Extend directly-follows EMD with parallelism

[david-chapela]

Extend the implementation of directly-follows EMD by building the n-grams taking into account concurrency.

1. Use a concurrency oracle (e.g. Heuristics Miner) to extract concurrency relations between activities (e.g. B is concurrent with C).
2. Build the n-grams aware of this concurrency. For example, if the sequence is ABCD, the trigrams would be ABDand ACD.

[marlondumas]

This improvement is a bit dangerous because it could lead to equating a model sequence(A, choice(B, C), D) with the model sequence(A, parallel(B, C), D), despite the obvious differences between them. In my experience, there are some nasty interactions between concurrency oracles and Markovian abstractions, and it is better not to mix them up.

[david-chapela]

There would be a small difference between sequence(A, choice(B, C), D) and sequence(A, parallel(B, C), D).
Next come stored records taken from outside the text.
Simulation summary

crystal & symmetry & system & functional & remark & result \\
\hline
the reaction Al(Me-amd)I2* → AlI2* + Me-amd* on Al/Co-terminated CoAl(110) & - & Me-amd: N,N'-dimethylacetamidinate & harmonic transition-state theory on optB88-vdW//rev-vdW-DF2 & the same calculation in rev-vdW-DF2 missed its lab check on barriers; a bond is so stretched that an adsorbate may be little more than its pieces; close to its periodic image, so may depend on the cell's size; only an estimate, as no saddle converged; further bonds break past the saddle & log10 of the backward rate constant in s⁻¹ (300 °C, per site at unit coverages) -5.1 \\
alpha-beryllia & - & beryllium–oxygen divacancy, ground-state configuration in each charge state & r²SCAN & not checked against measurements & lowest principal value of the elastic dipole (positive if it expands the crystal) (charge -2, Fermi level at the valence band top) -4.5 eV; middle principal value of the elastic dipole (positive if it expands the crystal) (charge -2, Fermi level at the valence band top) 6.9 eV; highest principal value of the elastic dipole (positive if it expands the crystal) (charge -2, Fermi level at the valence band top) 6.9 eV \\
tungsten & Im$\bar{3}$m, #229 & Ga substituting for W at the (112) coherent twin boundary & r²SCAN & - & Bader charge of Ga (on the site nearest the fault plane) -0.04 e; distance from Ga to its nearest atom (on the site nearest the fault plane) 2.768 Å; Bader charge of Ga (far from the fault) -0.04 e; distance from Ga to its nearest atom (far from the fault) 2.771 Å; relaxation volume (far from the fault) -1.3 Å³ \\
gas-phase reaction e + NbO(NH$_2$)$_2$ → Nb(NH$_2$)$_2$ + O⁺ + 2e & - & - & ωB97M-V//ωB97X-D3(BJ) & not checked against measurements & thermochemical threshold energy at 0 K 21.52 eV \\
intact O$_2$ molecule in the interstitial space of amorphous In–Ga–Zn oxide (In/Ga/Zn = 1/3/2) & - & adjacent to a void, where the charge 0 state is a triplet O$_2$ molecule with no metal bound to either O & HISS & a learned potential made the glass; not checked against measurements, and a related check on crystals missed; one site in one model & effective correlation energy U -0.18 eV \\
isolated Mo atom on a suspended pristine InSe monolayer & - & - & r2SCAN+rVV10 & this method missed its lab check & binding energy (at its deepest site, against the free atom, positive if bound) 2.49 eV; energy relative to bulk Mo (at its deepest site) 3.50 eV \\
Cu at the (114)[1$\bar{1}$0] Σ9 STGB of bcc Mo & - & sitting substitutionally on Mo positions, solute excess counted as 2.37 solute atoms per nm² & r²SCAN & - & shortest Cu-Mo distance 2.52 Å; Bader charge of the Cu solute -0.66 e; expansion normal to the boundary, relative to the clean one -0.16 Å \\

In the first one, each execution of the structure will lead to two arcs (A -> B and B -> D, or A -> C and A -> D), while the second one will always lead to four arcs: A -> B, A -> C, B -> D, and C -> D. Hence:

• 100 executions of sequence(A, choice(B, C), D) result in trigrams ABD and ACD with frequency 50 (ABD and ACD).
• 100 executions of sequence(A, parallel(B, C), D) result in the same trigrams, but with frequency 100.

I'm not sure if this difference is enough to differentiate these structures for a complete (and maybe complex) process.